→ EXERCISE INSTRUCTIONS
If a line in the records below holds the word "highest", copy it.
>>
Calculated properties

Calculations on LuAsSe2Te2 in P-6m2 with PBE+D3(BJ) yield an electronic DOS in a window of about ±0.2 eV centered on the Fermi energy of 0.743 states/eV per atom.
Calculations on Pd3AuSn2 in P-3m1 (-1% axial strain in the [1-100] direction) with PBE yield an electronic DOS in a window of about ±0.2 eV centered on the Fermi energy of 0.342 states/eV per atom.
Calculations on HInO2 in Pmn21 (external pressure of 10 GPa) with PBE yield a lattice constant a of 3.266 Å, a lattice parameter b of 4.511 Å, a length of lattice vector c of 5.258 Å, a mass per unit volume of 6.336 g/cm3, a mean nearest-neighbor separation of 1.420 Å and an average distance from the In site to its 6 nearest neighbors of 2.173 Å. In the lab, HInO2 (Pmn21) shows a = 3.27, b = 4.56, c = 5.26 Å (diffraction, on the paper's own axes). In the lab, HInO2 (Pmn21) at ambient pressure shows a density of 6.25 g/cm³ (X-ray density).
With PBE, we obtain for niobium tetratelluride in P4/mcc (remark: doubtful: it includes the strain energy of another functional's geometry) an enthalpy of formation of -0.30 eV atom⁻¹.
Calculations on molybdenum mononitride in P63/mmc with PBE yield an electronic DOS in a window of about ±0.2 eV centered on the Fermi energy of 0.383 states/eV per atom.
Calculations on ordered GaTe0.25Se0.25S0.5 in P3m1 (+1% axial strain in the [1-100] direction) with PBE+D3(BJ) yield a cell volume per atom of 24.4 Å^3/atom.
Calculations on Sr2TiVO6 in P4/mmm (under biaxial strain of +1.6% in the (100) plane, other dimensions fixed) with PBE yield a net magnetization of 0.10 μB/atom.
With PBE, we obtain for HfSi2O6 in C2 (on the lattice of TiSi2O6) a calculated band gap of 5.18 eV.
Calculations on PtNiSi2 in Pmn21 (+1% axial strain in the [010] direction) with PBEsol yield a lattice constant a of 3.456 Å, a lattice parameter b of 5.413 Å, a length of lattice vector c of 5.768 Å, a mass per unit volume of 9.540 g/cm3, a mean nearest-neighbor separation of 2.346 Å and a shortest center-to-vertex distance in the Pt coordination polyhedron of 2.347 Å.
Calculations on ordered Sn0.125Si0.875 in R3 (external pressure of 4.5 GPa) with GFN1-xTB (tight binding) yield a calculated band gap of 0.00 eV.
Calculations on Fe2Ni in Cmme with r2SCAN yield an electronic DOS in a window of about ±0.2 eV centered on the Fermi energy of 0.797 states/eV per atom, a spin polarization P close to the Fermi level of -67.02 % and a maximum spin magnetic moment on a single atom of 2.802 μB.
Calculations on TiTaAl4 in Imma with SevenNet-0 (machine-learned potential) (remark: without LO-TO splitting) yield a highest-frequency Γ mode without LO–TO splitting of 290 1/cm.
With HSE03, we obtain for normal spinel Mg2SnO4 in Fd-3m a calculated band gap of 3.44 eV.
Calculations on alpha-dilithium oxide (+2.4% (110) biaxial strain) with PBEsol yield a cell volume per atom of 8.3 Å^3/atom. In the lab, unstrained Li2O (Fm-3m) shows a volume of 8.26 Å³/atom (diffraction).
Calculations on calcite-type gallium orthoborate with PBEsol (remark: without LO-TO splitting) yield a highest-frequency Γ mode without LO–TO splitting of 1232 1/cm.
Calculations on In2PAs in P-4m2 (+3% biaxial strain in the (001) plane) with LAK yield a min. optical phonon freq. at Γ (imag. as negative) of 34.47 1/cm.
<<
→ EXERCISE RESPONSE
Calculations on TiTaAl4 in Imma with SevenNet-0 (machine-learned potential) (remark: without LO-TO splitting) yield a highest-frequency Γ mode without LO–TO splitting of 290 1/cm.
Calculations on calcite-type gallium orthoborate with PBEsol (remark: without LO-TO splitting) yield a highest-frequency Γ mode without LO–TO splitting of 1232 1/cm.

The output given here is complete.